Is Metro Phoenix’s Housing Market Slowdown Over? Here’s why it could be

Article originally posted on AZ Central on May 8, 2023

Metro Phoenix’s housing market slowdown could be over, at least for now.

Home sales and prices both climbed in March, according to the latest data. And housing analysts aren’t expecting either to have fallen in April.

The Valley’s median home price is still down from the high hit last June but ticked up $8,000 in March.

Interest rates are still much higher than early last year, but a drop in listings is keeping the market from falling as it did during the second half of 2022.

And buyers no longer have the upper hand in 14 of the biggest Phoenix-area cities tracked by the Phoenix-based Cromford Report.

“Buyers are watching their homebuying choices drop,” said Tina Tamboer, Cromford senior housing analyst. “Listings are plummeting by like 50 a day now.”

She said the drop in supply is stabilizing the market since sales are down from last year’s crazy pace.

Valley housing market scorecard

Listings across metro Phoenix dropped 7% in March to about 17,000, according to the Arizona Regional Multiple Listing Service.

Phoenix-area home sales climbed 33% to 7,417 in March.

The median Valley home price increased to $420,000 in March from $412,000 in February.

It took an average of 77 days for a metro Phoenix house to sell in March, down five days from the month before.

Three areas farther out — Buckeye, Maricopa and Queen Creek — are the only Valley cities to still be buyer’s markets, according to Cromford.

Chandler, Glendale, Fountain Hills, Phoenix and Gilbert have the strongest seller’s markets. Metro Phoenix’s housing market quickly shifted to buyers late last summer, and these cities favored buyers then, too, with falling prices and rising supply.

Interest rates turn market

The market shift happened as mortgage interest rates hit 6% and then increased to 7% in the fall.

The 30-year mortgage rate has been hovering around 6.3% this year but ticked up a bit to 6.43% at the end of April, according to Freddie Mac.
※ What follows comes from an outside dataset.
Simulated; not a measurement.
{"formula": "CrN", "space_group": "P-6m2", "property": "shifts of the vibrations at Γ with pressure", "method": {"name": "harmonic modes at Γ, from force constants by displacements in r²SCAN, in cells with 2% less and more volume, with the shape and atoms relaxed, in the same magnetic order", "program": "The DFT code, with our own scripts for the modes and their slopes", "known_error": "In our only test on a metal, Sb, the slope was nearly twice the measured one, while in 14 insulators without moments, half of 62 measured slopes, all under 10 cm⁻¹ per GPa, were met within 0.4."}, "notes": ["A Grüneisen parameter is −d ln ν/d ln V, and a slope is that times the frequency over the bulk modulus, both at zero pressure and 0 K.", "In our tests on 20 non-magnetic metals in r²SCAN, 1.5 times the k-points along each axis changed the highest line's Grüneisen parameter by 3% or less in 18, and by 10 and 14% in the other two.", "The magnetic order lowers the symmetry, and so splits some lines. Their means are given.", "In our tests, two codes' Grüneisen parameters differed by up to 0.15 for lines above 170 cm⁻¹, and mostly by up to 0.4 for those from 90 to 150, and none under 90 was compared.", "The k-points can move a metal's low modes far: in our tests a denser mesh raised one by half in one metal, and made a large imaginary one real in another.", "Wavevectors q are in the reciprocal axes of the conventional cell.", "The remaining notes are on the crystal's structure and ground state.", "r²SCAN can give a metal moments that are too large, or that the real one lacks, and can choose the wrong order."], "caution": "Some of these results are doubtful; see the notes after them.", "values": {"highest_mode_slope_cm-1_per_GPa": 4.1, "highest_mode_gruneisen_parameter": 1.68, "least_gruneisen_parameter_of_modes_from_50_cm-1": 1.68, "modes": [{"frequency_cm-1": 367, "symmetry": "A2″", "allowed_in": "infrared", "gruneisen_parameter": 4.29, "slope_cm-1_per_GPa": 7.1, "kinetic_energy_and_motion": "N 79%, Cr 21%"}, {"frequency_cm-1": 549, "symmetry": "E′", "allowed_in": "Raman and infrared", "gruneisen_parameter": 1.68, "slope_cm-1_per_GPa": 4.1, "kinetic_energy_and_motion": "N 79%, Cr 21%"}], "bulk_modulus_GPa": 223, "percent_change_of_axes_for_1_percent_of_volume": {"a": 0.38, "c": 0.23}}, "measured": ["Measured on CrN (Pnma): bulk modulus 243 GPa (zero-pressure modulus from compression).", "Measured on CrN (Pnma): bulk modulus 262 GPa (powder, 295 K, synchrotron XRD in a diamond-anvil cell)."], "structure": {"cell": {"a": 2.745, "c": 2.6}, "sites": [["Cr", "1a", 0, 0, 0], ["N", "1d", "1/3", "2/3", 0.5]], "relaxed_in": "r²SCAN", "starting_structure": "a calculated one from the Alexandria database"}, "ground_state": {"method": "r²SCAN", "program": "dft", "energy_above_hull_meV_per_atom": 333, "magnetic_order": "antiferromagnetic"}, "notes_on_the_results": {"notes": ["If it's really a metal, free electrons largely hide the infrared lines.", "Its harmonic spectrum, by frozen waves in a larger cell than the primitive one, has a mode of 168i cm⁻¹ at q = (1/4, 1/4, 0), so the crystal may distort at 0 K, and all of this is for the undistorted structure. r²SCAN can invent an imaginary mode in a magnetic metal: in our test it gave a stable ferromagnet (hcp Co) a large one, in two programs.", "The remaining notes are on the crystal's structure and ground state.", "The crystal lies 333 meV per atom above another structure of this formula, a measured one (COD 9016422) in space group Fm-3m.", "In its magnetic order, a distortion strains the crystal by up to 0.8% and shifts atoms by up to 0.05 Å, which is averaged out in the structure that is given."]}, "run_times": {"this_property": ["r²SCAN relaxation in a fixed cell, 6 runs (8 atoms, 1,372 k-points, spin-polarised): from 12 s (3 steps) to 23 s (4 steps) on 16 vCPUs (AMD EPYC), summing to 1.7 min.", "r²SCAN finite-difference Γ-point phonons with their ground state, 3 runs (8 atoms, 1,372 k-points, spin-polarised): 11 to 12 min each on 16 vCPUs (AMD EPYC), summing to 35 min.", "Together these used 9.7 vCPU-hours."]}}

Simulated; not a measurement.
{"formula": "Nd2W3O12", "space_group": "C2/c", "property": "relaxed structure and formation energy", "method": {"name": "r²SCAN", "program": "our DFT code", "known_error": "On compounds of trivalent lanthanides with 4f in the core in our tests, it missed measured volumes by 1.5% and five formation enthalpies by 0.1 eV per atom on average. Its competing phases and elements may have used one too. Put on one zero, their energies agreed within 0.13 meV per atom in nine of ten, but about one magnetic run in fifty ended in another state."}, "notes": ["A learned potential took the relaxation's first steps, and DFT finished it. No distortion of lower symmetry was looked for, except any that an order of spins or orbitals brings, so the crystal may be unstable against one.", "The values with spin–orbit coupling rest on a further run, with no atom moved. All the others leave it out. In our tests on six compounds, our DFT code and VASP differed by 0.01 eV per atom on average in the coupling's effect on the formation energy.", "The hull is built from a list of measured and predicted phases of these elements, in the same method. Most of those were relaxed by a learned potential and then loosely by DFT, which in a few left the potential's cell as it was.", "A label such as W1 counts that element's sites, in the structure's order.", "The formation energy is relative to double hcp Nd, bcc W and O₂ molecules.", "Our list of phases has no other structure of this formula, so none was compared.", "Nd is calculated as trivalent, with its 4f electrons held in the core, so their moment and levels are left out. Its PAW file is pslibrary's, regenerated with an added f projector that was set by agreement with VASP.", "Holding 4f in the core leaves false steps in formation energy from one lanthanide to the next. In our tests against measurement, and relative to La₂O₃, the sesquioxides in plain r²SCAN are bound too weakly by 0.4 eV for each Pr, 0.25 for Nd and 0.1 for Sm, and too strongly by up to 0.1 for Tb to Er and 0.2 for Tm. Gd's and Lu's, with 4f in the valence, are 0.15 and 0.2 too weak on that scale. The steps are smaller in alloys. The energy above the hull mostly cancels these steps. A frozen 4f shell overstates the lanthanides' contraction. In our r²SCAN tests against measured cells, insulators' volumes were typically 2% too large with Pr or Nd and 1 to 2% too small with Dy to Tm, against 0.5% too large with Y, La or Lu.", "The gap in r²SCAN is usually too narrow, but the 4f levels that are left out, above all Pr's and Tb's, can really lie inside a wide gap, and make the real one narrower still.", "Its values with spin–orbit coupling are our DFT code's without it, plus the changes that VASP finds in r²SCAN, since our DFT code can't add it with our PAW files that hold 4f electrons in the core."], "values": {"formation_energy_eV_per_atom": -2.842, "energy_above_hull_meV_per_atom": 0, "band_gap_eV": 4.21, "gap_is_direct": false, "least_direct_gap_eV": 4.28, "density_g_per_cm3": 6.91, "volume_Å3_per_atom": 14.58, "magnetic_order_without_4f_moments": "none", "formation_energy_with_spin_orbit_eV_per_atom": -2.821, "band_gap_with_spin_orbit_eV": 4.16, "least_direct_gap_with_spin_orbit_eV": 4.23, "dimensions_of_bonding": 3, "is_polar": false, "nearest_neighbours_Å": {"W–O": 1.75, "Nd–O": 2.39}, "neighbours": {"Nd": "8 O at 2.39 to 2.51 Å", "W1": "4 O (2 at 1.76 and 2 at 1.81 Å) [WO₄ tetrahedron, angles 105 to 120°]", "W2": "5 O (4 at 1.75 to 1.88 and 1 at 2.15 Å) [distorted WO₅ square pyramid]", "O1 and O2": "1 W at 1.81 to 1.84 Å and 2 Nd at 2.41 to 2.51 Å", "O3": "2 W at 1.88 and 2.15 Å (108° apart) and 1 Nd at 2.45 Å", "O4, O5 and O6": "1 W at 1.75 to 1.78 Å and 1 Nd at 2.39 to 2.48 Å"}, "shortest_distances_of_other_pairs_Å": {"W–W": 3.26, "Nd–W": 3.71, "Nd–Nd": 3.99}, "lowest_mixture_of_other_formulas": [{"formula": "Nd2W2O9", "space_group": "P2_1/c", "share_of_atoms": 0.765, "formation_energy_eV_per_atom": -2.993, "structure_is_from": "the Materials Project"}, {"formula": "WO3", "space_group": "Pbcn", "share_of_atoms": 0.235, "formation_energy_eV_per_atom": -2.313, "structure_is_from": "the Materials Project"}], "energy_above_that_mixture_meV_per_atom": -9}, "measured": ["Measured at an unlisted temperature: a = 7.759 Å, b = 11.597 Å, c = 11.516 Å and β = 109.56° (Weil et al., Acta Crystallographica E, 2009; COD 2222142). The relaxed volume is 1.5% larger. In the measured cell, the relaxed fractional coordinates put every atom within 0.02 Å of its measured place.", "Measured: density 7030 kg/m³.", "Measured: formation enthalpy -4580.6 kJ/mol.", "Measured: formation enthalpy -4580.6 kJ/mol, or -2.7926 eV/atom.", "Measured: volume 14.36 Å³/atom (293 K, diffraction)."], "structure": {"cell": {"a": 7.797, "b": 11.645, "c": 11.599, "beta": 109.7}, "sites": [["Nd", "8f", 0.1795, 0.1265, 0.0943], ["W", "4e", 0, 0.8822, 0.25], ["W", "8f", 0.1555, 0.3556, 0.5489], ["O", "8f", 0.0122, 0.0406, 0.888], ["O", "8f", 0.0696, 0.2993, 0.9605], ["O", "8f", 0.1155, 0.2129, 0.4245], ["O", "8f", 0.1383, 0.4641, 0.4414], ["O", "8f", 0.1935, 0.2058, 0.7807], ["O", "8f", 0.2221, 0.4261, 0.6938]], "relaxed_in": "r²SCAN", "before_relaxation": {"source": "a measured one from the Crystallography Open Database", "space_group": "C2/c", "cell": {"a": 7.759, "b": 11.597, "c": 11.516, "beta": 109.56}, "sites": [["Nd", "8f", 0.1783, 0.1268, 0.0945], ["W", "4e", 0, 0.8817, 0.25], ["W", "8f", 0.1546, 0.3556, 0.549], ["O", "8f", 0.0124, 0.0407, 0.8888], ["O", "8f", 0.0717, 0.3, 0.9608], ["O", "8f", 0.1154, 0.213, 0.4235], ["O", "8f", 0.137, 0.4634, 0.4404], ["O", "8f", 0.1944, 0.2058, 0.7795], ["O", "8f", 0.2205, 0.427, 0.6932]]}}, "notes_on_the_results": {"notes": ["Through its 8 O, Nd shares edges with 2 Nd and 1 W, and corners with 7 W. Through its 4 O, W1 shares corners with 6 Nd. Through its 5 O, W2 shares edges with 1 Nd and 1 W, and corners with 4 Nd.", "The relaxed crystal is itself among the listed phases, one from the Materials Project, and the Materials Project or the COD lists a sample in its space group.", "No moments survive from a start with parallel spins.", "The band gap is indirect, from the zone-boundary point k = (0, 1, 0) to Γ. The least direct gap lies at Γ. Here k is in the reciprocal axes of the conventional cell.", "In VASP's r²SCAN, the gap with spin–orbit coupling is 4.16 eV, against 4.21 eV without it."]}, "run_times": {"relaxation_and_ground_state": ["The learned potential PET-OMat, first guess at the structure, which DFT may not use (34 atoms): 20 s on 4 vCPUs (AMD EPYC).", "Our DFT code, r²SCAN single point, 2 runs (34 atoms): 13 s (18 k-points, spin-polarised) and 19 s (96 k-points) on 16 vCPUs (AMD EPYC).", "Our DFT code, r²SCAN relaxation (34 atoms, 18 k-points, 7 steps): 20 s on 16 vCPUs (AMD EPYC).", "Our DFT code, r²SCAN single point with band energies, 3 runs (34 atoms, 18 k-points): from 10 s (bands at 10 k-points) to 29 s (bands at 76 k-points) on 16 vCPUs (AMD EPYC), summing to 53 s."]}}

That’s nearly double the rate from January 2022.

Sellers buying down mortgage rates for buyers is keeping the market from slowing more.

About 40% of all home sales in early April included seller concessions to buyers, according to Cromford.

The average concession was $9,000, which is about what an interest rate buydown costs.

Rebound from 2022 slowdown?

Pending metro Phoenix home sales and listing trends are signaling the market could be slowly coming back from last year’s cooling.

“The balance between supply and demand has been moving consistently in sellers’ favor since mid-November,” said Cromford founder Mike Orr. “This confirms we are in the rebound phase of the correction that dominated the second half of last year and created an atmosphere of fear throughout the market.

“That fear can now be replaced with relief as one market signal after another turns positive,” he said.

Sales are up but still below last spring’s near-record pace.

“When April’s numbers are reported, we expect to see a drop in year-over-year sales volume with month-over-month home prices left unchanged,” said housing analyst Tom Ruff with The Information Market, an Arizona Regional Multiple Listing Service division. “If our models are correct, year-over-year sales volume will be about 20% lower.”

Pending sales show the median home price for April should be flat at about $420,000. It hit a record $475,000 in May.

Housing market sentiment in the Phoenix area has gone from “panic” last June to “despair” in November and December and then “skepticism” from January through March, according to Cromford.

Tamboer said the market started to shift to “hope” in April.

It’s not clear yet what the Federal Reserve’s 10th consecutive rate hike last week will do to the new market optimism or mortgage rates.